Spectator readers respond to recent articles
Byrd song
Sir: Peter Phillips mentions (Arts, 3 May) hearing Byrd’s Mass for Four Voices in the unlikely setting of Lusaka, Zambia. I too have a happy memory of hearing a Byrd Mass, in this case for Three Voices, in an unexpected setting some years ago. My wife and I were members of a small congregation at a service of Holy Communion at Stiffkey Church, Norfolk. Just before the service began three young men entered the church and told the priest that they would be pleased to sing the Byrd Mass as an accompaniment. One of the three I believe was Michael Chance, the celebrated alto. Anyway, these three young men left my wife and I with a wonderful feeling of elation that such a thing could happen in a small country church.
Bill Marshall
Linslade, Bedfordshire
War of words
Sir: Sorry, Anthony Horowitz (Letters, 10 May), but Foyle’s War often contained linguistic anachronisms. Recent examples include ‘to loan a book’, ‘peek’, ‘to fill out a coupon’, ‘train station’, and ‘Who is this?’ (phone response). These examples of 1980s and 1990s language usage detracted from the efforts made to portray the second world war authentically.
Eric Brown
Bromley, Kent
To too far
Sir: Could you get Dot Wordsworth to devote a column to prepositions, and in particular, the use, or rather misuse, of ‘to’. Sky Sports and the BBC have used ‘defeat to’, rather than ‘defeat by’ and even the Daily Telegraph sub-editors, who I thought of as the last bastion of proper English, have allowed it through.
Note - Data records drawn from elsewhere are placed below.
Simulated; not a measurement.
{"subject": "A step of wet etching: the Si–N bond of Si(NH₂)₂F–NHSiH₃, attacked in water by HF with H₃PO₄, with 3 further water molecules", "context": "The cluster is a free molecule that stands for one site of silicon nitride, with no lattice to hold it. The etchant is met in hot phosphoric acid with a fluoride. Clusters and etchants are crossed systematically, so this needn't be a workable etch, and one step's rate isn't a film's etch rate.", "cluster_smiles": "N[Si:1](N)(F)[NH:2][SiH3]", "etchant_smiles": "[FH:3].OP(O)(O)=O", "numbered_atoms": "1 is the centre, 2 leaves it, and 3 or an atom like it attacks. Protons on N, O, S and halogens are free to move, so the names are of the starting forms.", "total_charge": 0, "method": {"search": "A learned potential (OrbMol-v2), with a correction for the solvent that we fitted to DFT, searched at random for the complexes, intermediates and saddles, with protons passing directly or by way of the other molecules. It kept only paths on which the named etchant breaks the named bond, though a water may bind the centre too, and which leave the cluster's other bonds whole. So an attack by another of the molecules, on another bond or on a capping group may be faster. Most of that search ran on a quicker network that we taught to copy the potential, which then refined the lowest. All structures are closed shells, so no path by way of radicals, or of the solid's own electrons and holes, was searched.", "structures_and_vibrations": "B3LYP-D4 in PySCF, in a C-PCM continuum of water with SMD's radii (but at least 2 Å for metals), then converged the lowest candidates, followed each saddle downhill to both its ends by relaxations in short steps, and gave the vibrations, by differences of its forces. Its basis is def2-SVP on H to F, and def2-TZVP on heavier atoms without the main groups' f functions, with diffuse functions on N, chalcogens and halogens. Every structure, vibration and energy here is from DFT or beyond. B3LYP-D4 can misjudge two unlike saddles by 30 kJ/mol against ωB97M-V, so one that it passed over may be lower in that method.", "energies": "Final energies are single points by PySCF, in the def2-TZVPD basis with density fitting, in SMD's continuum of water at 25 °C, with SMD18's radii for Br and I and at least 2 Å for each metal. Elements past Kr have def2's scalar-relativistic core potentials, and there is no other relativity, no spin–orbit coupling and no counterpoise correction. The second continuum is C-PCM, with 1.2 times the van der Waals radii (1.32 Å for H, and at least 2.4 Å for metals) and no surface tensions. The values in a vacuum are on the same structures. There most ions with two or more negative charges don't bind their last electrons, which only the basis holds in. CCSD(T) is a composite estimate of its basis limit in a vacuum, with ωB97M-V's solvation energy added: Hartree–Fock in 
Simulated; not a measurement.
{"formula": "WB4", "space_group": "P6_3/mmc", "property": "the elastic constants, and the bulk, shear and Young's moduli", "method": {"name": "small strains, starting from the crystal as relaxed in revPBE+D3", "program": "our DFT code", "run_in": "revPBE+D3", "as_run": ["Our DFT code strained the relaxed crystal, in revPBE+D3."], "in_general": "The cell is strained slightly along each independent direction, its atoms are relaxed, and the elastic constants are read from the stresses, in the ground state's own method and magnetic order. The moduli are Hill's means for a dense polycrystal at 0 K. They say how a perfect crystal gives at first, and nothing of when it yields or breaks. Our DFT code, VASP or ABINIT gives the forces and stresses, and our own scripts fit the constants to them. Outside our DFT code they also relax the atoms, and they correct VASP's stress for its cutoff.", "caveats": ["Two compounds called WB₄ have this group. This is the stoichiometric one, made under high pressure, and a model of the usual one, which is about WB₄.₂, is calculated apart."]}, "notes": ["Our DFT code strained the relaxed crystal, in revPBE+D3."], "structure": {"cell": {"a": 2.915, "c": 10.926}, "sites": [["W", "2c", "1/3", "2/3", 0.25], ["B", "4f", "1/3", "2/3", 0.0453], ["B", "4f", "1/3", "2/3", 0.6109]], "relaxed_in": "revPBE+D3", "starting_structure": "a calculated one from the Open Quantum Materials Database"}, "values": {"bulk_modulus_in_GPa": 315, "shear_modulus_in_GPa": 233, "Young's_modulus_in_GPa": 561}, "notes_on_the_results": {"notes": ["Elastic constants in GPa (atoms relaxed under strains of about 2%, x along a and y in the plane of a and b): C₁₁ = 595, C₁₂ = 134, C₁₃ = 104, C₃₃ = 1032, C₄₄ = 180.", "A polycrystal, by Hill's mean: bulk modulus 315 GPa, shear modulus 233 GPa, Young's modulus 561 GPa, Poisson's ratio 0.20."]}, "run_times": {"this_calculation": ["Our DFT code, revPBE+D3 relaxation in a fixed cell for the elastic constants, 4 runs (10 atoms, 3,703 k-points): from 15 s (4 steps) to 60 s (6 steps) on 16 vCPUs, summing to 2.4 min."]}}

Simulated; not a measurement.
{"property": "how strain changes a point defect's energies", "host": "β-Ga2O3", "formula": "Ga2O3", "defect": "Cu on a site of Ga", "symbol": "Cu_Ga", "method": "Plane-wave PAW DFT, in a supercell of 170 sites with one k-point away from Γ, Gaussian smearing of 0.01 eV and no symmetry, at 0 K and without vibrations, dispersion or spin–orbit coupling. Each charge starts from its own lowest site, structure and spin, which a search of many sites, rebonded shapes and random moves had found in r²SCAN and HSE06, without strain. HSE06 relaxed the atoms to 0.005 eV/Å without strain, and to 0.01 at each strain of the series. DD-r²SCAN and r²SCAN each moved the atoms again, without strain. Each method has its own lattice and elastic constants, and its cutoff's middle is 510 eV in HSE06, 570 eV in DD-r²SCAN and 570 eV in r²SCAN. DD-r²SCAN is a dielectric-dependent global hybrid on r²SCAN, whose 26.5% of exact exchange is the inverse of r²SCAN's optical permittivity. G₀W₀ gives only the slope of the host's gap, on r²SCAN's orbitals and lattice and among 4×2×2 k-points, and warned that its gap or screening isn't converged. Each relaxed cell was searched for lower electronic states, with an open shell's net spin held. A strained one starts from the unstrained structure and magnetic order, so another form may come lower under strain. Dipoles come from the stress less the perfect supercell's, averaged over the defect's own symmetry. Charged formation energies have Kumagai and Oba's correction, with r²SCAN's static permittivity and its slope in the strain. Their dipoles take the band edge's own slope, in place of the program's estimated offset.", "known_error": "Against measurements, and as a share of their mean size, HSE06 missed the volumes of 12 dopants in Si, Ge, GaAs and diamond by 20% on average, the pressure shifts of 16 levels in Si, Ge, GaAs and InP by 19%, and the traceless dipoles of 6 defects in Si and diamond by 26%, with every clear sign right. Most of those levels' shifts are largely the band's own. No other host was checked, and so no oxide or nitride.", "definitions": "Strain and stress are positive in tension. The conventional cell's a lies along x and its b in the plane of x and y, and tensors are listed as xx, yy, zz, yz, xz and xy. The elastic dipole is minus the formation energy's slope in the strain, with the atoms' chemical potentials fixed. The relaxation volume is that energy's slope in the pressure, where 1 Å³ is 6.24 meV/GPa. It's the crystal's change of volume at a fixed number of sites. A charged defect's values depend on where its electrons go, and have the Fermi level tied to the valence band's top unless they name the conduction band. Where a strain splits either edge, dipoles and slopes take its mean, while the series takes the highest valence state and the lowest conduction one. Under biaxial strain the crystal is a film on the named plane with a free face, and under uniaxial stress a bar along the named direction with free sides, both by linear elasticity. The values hold only for the printed form and its copies under the host's symmetry. Any form on an unlike site or along an unlike bond wasn't strained, though it can lie close in energy and have slopes of the other sign.", "notes": ["All the methods share a supercell and k-point that needn't have the host's symmetry. Where an unpaired electron has nearly equal orbitals to choose from, that can pick one or turn the dipole."], "host_crystal": {"space_group": "C2/m", "a_b_c_Å": {"HSE06": [12.279, 3.042, 5.808], "DD-r²SCAN": [12.163, 3.017, 5.77], "r²SCAN": [12.256, 3.04, 5.809]}, "β_in_HSE06_degrees": 103.8, "volume_per_atom_Å3": {"HSE06": 10.53, "DD-r²SCAN": 10.28, "r²SCAN": 10.51}, "bulk_modulus_GPa": {"HSE06": 181, "DD-r²SCAN": 197, "r²SCAN": 181}, "elastic_constants_in_HSE06_GPa": {"C11": 246, "C12": 127, "C13": 135, "C15": -19, "C22": 357, "C23": 81, "C25": 14, "C33": 358, "C35": 8, "C44": 52, "C46": 18, "C55": 76, "C66": 99}, "band_gap_eV": {"HSE06": 4.19, "DD-r²SCAN": 5.74, "r²SCAN": 3.02}, "gap_under_pressure_meV_per_GPa": {"HSE06": 46.3, "DD-r²SCAN": 44.8, "r²SCAN": 45.0, "G₀W₀": 53.8}, "dipole_to_add_per_unit_charge_for_the_conduction_band_in_HSE06_eV": [8.4, 7.8, 9.0, 0.0, -0.6, 0.0]}, "states": [{"charge": 1, "net_spin_μB": 3, "structure_in_HSE06": {"point_group_within_0.04_Å": "m", "in_words": "One Cu has 6 O at 1.95 to 2.03 Å, and lies on a site of Ga, which in the perfect crystal has 6 neighbours at a mean 2.00 Å. The largest moments, in μB, are 1.10 on Cu, 0.61 on O, 0.36 on O and 0.18 on O.", "nearest_atoms_Å": ["Cu 0.00 0.00 0.00", "O 1.85 0.00 0.59", "O 0.26 1.50 -1.22", "O 0.26 -1.50 -1.22", "O -0.18 -1.52 1.32", "O -0.19 1.52 1.32", "O -2.02 0.00 -0.22", "O -2.49 0.00 2.08"]}, "Bader_charges_and_volumes_in_HSE06": "Cu +1.55 e and 7.6 Å³; the perfect host's Ga +2.01 e and 7.7 Å³; the perfect host's O -1.34 e and 12.4 Å³", "elastic_dipole_eV": {"HSE06": [3.0, 1.7, -2.9, 0.0, 0.4, 0.0], "DD-r²SCAN": [2.1, 1.0, -1.0, 0.0, 0.0, 0.0], "r²SCAN": [-1.1, -0.6, -0.1, 0.0, 0.7, 0.0]}, "relaxation_volume_Å3": {"HSE06": 0.9, "DD-r²SCAN": 0.8, "r²SCAN": -0.6}, "relaxation_volume_with_the_Fermi_level_at_the_conduction_band_Å3": {"HSE06": 8.3, "DD-r²SCAN": 7.9, "r²SCAN": 6.6}, "slopes_of_the_formation_energy": {"meV_per_%_of_biaxial_strain": {"(0 0 1)": {"HSE06": -65, "DD-r²SCAN": -36, "r²SCAN": 15}}, "meV_per_%_of_strain_under_uniaxial_stress": {"[1 0 0]": {"HSE06": -36, "DD-r²SCAN": -21, "r²SCAN": 6}}}}, {"charge": 0, "net_spin_μB": 2, "structure_in_HSE06": {"point_group_within_0.04_Å": "m", "in_words": "One Cu has 6 O at 1.95 to 2.05 Å, and lies on a site of Ga, which in the perfect crystal has 6 neighbours at a mean 2.00 Å. The largest moments, in μB, are 1.11 on Cu, 0.16 on O, 0.16 on O and 0.14 on O.", "nearest_atoms_Å": ["Cu 0.00 0.00 0.00", "O -1.91 0.00 -0.39", "O 0.35 1.52 -1.20", "O 0.35 -1.52 -1.20", "O 1.88 0.00 0.64", "O -0.16 -1.53 1.36", "O -0.16 1.53 1.36"]}, "Bader_charges_and_volumes_in_HSE06": "Cu +1.56 e and 7.6 Å³", "elastic_dipole_eV": {"HSE06": [-1.3, -1.2, -0.8, 0.0, 0.1, 0.0], "DD-r²SCAN": [-1.5, -1.6, -1.2, 0.0, 0.1, 0.0], "r²SCAN": [-1.1, -0.9, -0.5, 0.0, 0.1, 0.0]}, "relaxation_volume_Å3": {"HSE06": -1.0, "DD-r²SCAN": -1.2, "r²SCAN": -0.8}, "slopes_of_the_formation_energy": {"meV_per_%_of_biaxial_strain": {"(0 0 1)": {"HSE06": 19, "DD-r²SCAN": 24, "r²SCAN": 16}}, "meV_per_%_of_strain_under_uniaxial_stress": {"[1 0 0]": {"HSE06": 6, "DD-r²SCAN": 7, "r²SCAN": 6}}}}, {"charge": -1, "net_spin_μB": 1, "structure_in_HSE06": {"point_group_within_0.04_Å": "1", "in_words": "One Cu has 6 O at 1.95 to 2.27 Å, and lies on a site of Ga, which in the perfect crystal has 6 neighbours at a mean 2.00 Å. The largest moments, in μB, are 0.79 on Cu.", "nearest_atoms_Å": ["Cu 0.00 0.00 0.00", "O -1.92 0.00 -0.34", "O 1.86 -0.01 0.72", "O 0.38 -1.63 -1.17", "O 0.42 1.66 -1.21", "O -0.17 1.63 1.46", "O -0.17 -1.69 1.50"]}, "Bader_charges_and_volumes_in_HSE06": "Cu +1.32 e and 8.7 Å³", "elastic_dipole_eV": {"HSE06": [1.8, 5.8, 3.7, -0.7, -0.3, -0.2], "DD-r²SCAN": [2.0, 6.7, 3.4, 0.0, 0.1, 0.0], "r²SCAN": [1.7, 5.7, 3.5, 0.0, -0.3, 0.0]}, "relaxation_volume_Å3": {"HSE06": 3.1, "DD-r²SCAN": 3.0, "r²SCAN": 2.9}, "relaxation_volume_with_the_Fermi_level_at_the_conduction_band_Å3": {"HSE06": -4.3, "DD-r²SCAN": -4.2, "r²SCAN": -4.3}, "slopes_of_the_formation_energy": {"meV_per_%_of_biaxial_strain": {"(0 0 1)": {"HSE06": -54, "DD-r²SCAN": -65, "r²SCAN": -52}}, "meV_per_%_of_strain_under_uniaxial_stress": {"[1 0 0]": {"HSE06": 12, "DD-r²SCAN": 10, "r²SCAN": 12}}}}], "levels": [{"transition": "(+1/0)", "notes": ["In r²SCAN it lies outside the gap."], "above_the_valence_band_eV": {"HSE06": 0.33, "DD-r²SCAN": 0.95, "r²SCAN": -0.13}, "growth_of_its_distance_from_the_valence_band_meV_per_GPa": {"HSE06": -12, "DD-r²SCAN": -12, "r²SCAN": -1}, "growth_of_its_distance_from_the_conduction_band_meV_per_GPa": {"HSE06": 58, "DD-r²SCAN": 57, "r²SCAN": 46}}, {"transition": "(0/-1)", "above_the_valence_band_eV": {"HSE06": 2.06, "DD-r²SCAN": 2.78, "r²SCAN": 1.8}, "growth_of_its_distance_from_the_valence_band_meV_per_GPa": {"HSE06": 25, "DD-r²SCAN": 26, "r²SCAN": 23}, "growth_of_its_distance_from_the_conduction_band_meV_per_GPa": {"HSE06": 21, "DD-r²SCAN": 19, "r²SCAN": 22}}], "agreement_of_the_methods": "Each of the defect's volumes and slopes has 3 methods. Of the 14 that aren't close to zero, they differ on the sign of 3 (the volume of the charge +1, the biaxial slope for the charge +1 on (0 0 1) and the uniaxial slope for the charge +1 on [1 0 0]), and their range is a median 21% of the largest size. They agree on the order of the charges' volumes.", "series_in_HSE06": {"hydrostatic_pressure": {"volume_change_%": [-1.5, 0.0, 1.5], "pressure_GPa": [2.8, 0.0, -2.63], "band_gap_eV": [4.316, 4.19, 4.065], "charge_+1": {"change_in_formation_energy_meV": [15, 0, -17], "the_same_at_the_conduction_band_meV": [140, 0, -142], "mean_distance_from_Cu_to_its_6_nearest_O_Å": [1.98, 1.991, 2.001]}, "charge_0": {"change_in_formation_energy_meV": [-18, 0, 16], "mean_distance_from_Cu_to_its_6_nearest_O_Å": [1.984, 1.994, 2.005]}, "charge_-1": {"change_in_formation_energy_meV": [52, 0, -53], "mean_distance_from_Cu_to_its_4_nearest_O_Å": [2.013, 2.021, 2.029]}, "(+1/0)_above_the_valence_band_eV": [0.3, 0.333, 0.366], "(0/-1)_above_the_valence_band_eV": [2.127, 2.058, 1.989]}, "biaxial_strain_on_(0 0 1)": {"strain_%": [-2.0, -1.0, 0.0, 1.0, 2.0], "stress_GPa": [-7.17, -3.62, 0.0, 3.62, 7.17], "volume_change_per_unit_strain": 1.39, "band_gap_eV": [4.386, 4.293, 4.19, 4.038, 3.861], "rise_of_the_valence_top_beyond_its_mean_slope_meV": [-2, -1, 0, 41, 98], "charge_+1": {"change_in_formation_energy_meV": [100, 59, 0, -29, -50], "the_same_at_the_conduction_band_meV": [296, 162, 0, -181, -379], "mean_distance_from_Cu_to_its_6_nearest_O_Å": [1.97, 1.98, 1.991, 2.002, 2.013]}, "charge_0": {"change_in_formation_energy_meV": [-47, -22, 0, 17, 30], "mean_distance_from_Cu_to_its_6_nearest_O_Å": [1.975, 1.984, 1.994, 2.005, 2.015]}, "charge_-1": {"change_in_formation_energy_meV": [93, 50, 0, -98, -221], "mean_distance_from_Cu_to_its_4_nearest_O_Å": [2.012, 2.016, 2.021, 2.027, 2.034]}, "(+1/0)_above_the_valence_band_eV": [0.186, 0.252, 0.333, 0.379, 0.413], "(0/-1)_above_the_valence_band_eV": [2.197, 2.13, 2.058, 1.942, 1.807]}, "uniaxial_stress_along_[1 0 0]": {"strain_%": [-1.0, 0.0, 1.0], "stress_GPa": [-1.6, 0.0, 1.59], "volume_change_per_unit_strain": 0.39, "band_gap_eV": [4.221, 4.19, 4.157], "charge_+1": {"change_in_formation_energy_meV": [34, 0, -35], "the_same_at_the_conduction_band_meV": [65, 0, -68], "mean_distance_from_Cu_to_its_6_nearest_O_Å": [1.988, 1.991, 1.993]}, "charge_0": {"change_in_formation_energy_meV": [-6, 0, 6], "mean_distance_from_Cu_to_its_6_nearest_O_Å": [1.992, 1.994, 1.996]}, "charge_-1": {"change_in_formation_energy_meV": [-12, 0, 8], "mean_distance_from_Cu_to_its_4_nearest_O_Å": [2.018, 2.021, 2.029]}, "(+1/0)_above_the_valence_band_eV": [0.293, 0.333, 0.374], "(0/-1)_above_the_valence_band_eV": [2.052, 2.058, 2.059]}}, "run_times": ["HSE06 relaxation and search for lower states of the perfect supercell, in the DFT code (170 atoms): 29 s on one H200.", "HSE06 relaxation and search for lower states, in the DFT code, 3 runs (170 atoms): 32 to 44 s each on one H200.", "HSE06 relaxations and searches for lower states under strain of the perfect supercell, in the DFT code, 2 runs (170 atoms): 53 to 57 s each on one H200.", "HSE06 relaxations and searches for lower states under strain of the perfect supercell, in the DFT code (170 atoms): 91 s on one H100.", "HSE06 relaxations and searches for lower states under strain, in the DFT code, 2 runs (170 atoms): 243 to 287 s each on one H100.", "HSE06 relaxations and searches for lower states under strain, in the DFT code (170 atoms): 187 s on one H200.", "DD-r²SCAN relaxation and search for lower states of the perfect supercell, in the DFT code (170 atoms): 42 s on one H200.", "DD-r²SCAN relaxation and search for lower states, in the DFT code, 2 runs (170 atoms): 63 to 82 s each on one H200.", "DD-r²SCAN relaxation and search for lower states, in the DFT code (170 atoms): 47 s on one H100.", "r²SCAN relaxation and search for lower states of the perfect supercell, in the DFT code (170 atoms): 139 s on 8 vCPUs (AMD EPYC).", "r²SCAN relaxation and search for lower states, in the DFT code, 3 runs (170 atoms): 281 to 569 s each on 8 vCPUs (AMD EPYC)."]}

At least there the meaning is clear, and I presume that the journalists concerned, knowing no better, have confused it with ‘lose to’. However, on the BBC news last night, their correspondent, referring to the Burma junta, said that they were ‘suspicious to’ the USA. The use here of ‘to’ rather than ‘of’ pretty much reverses the meaning of what she was trying to say.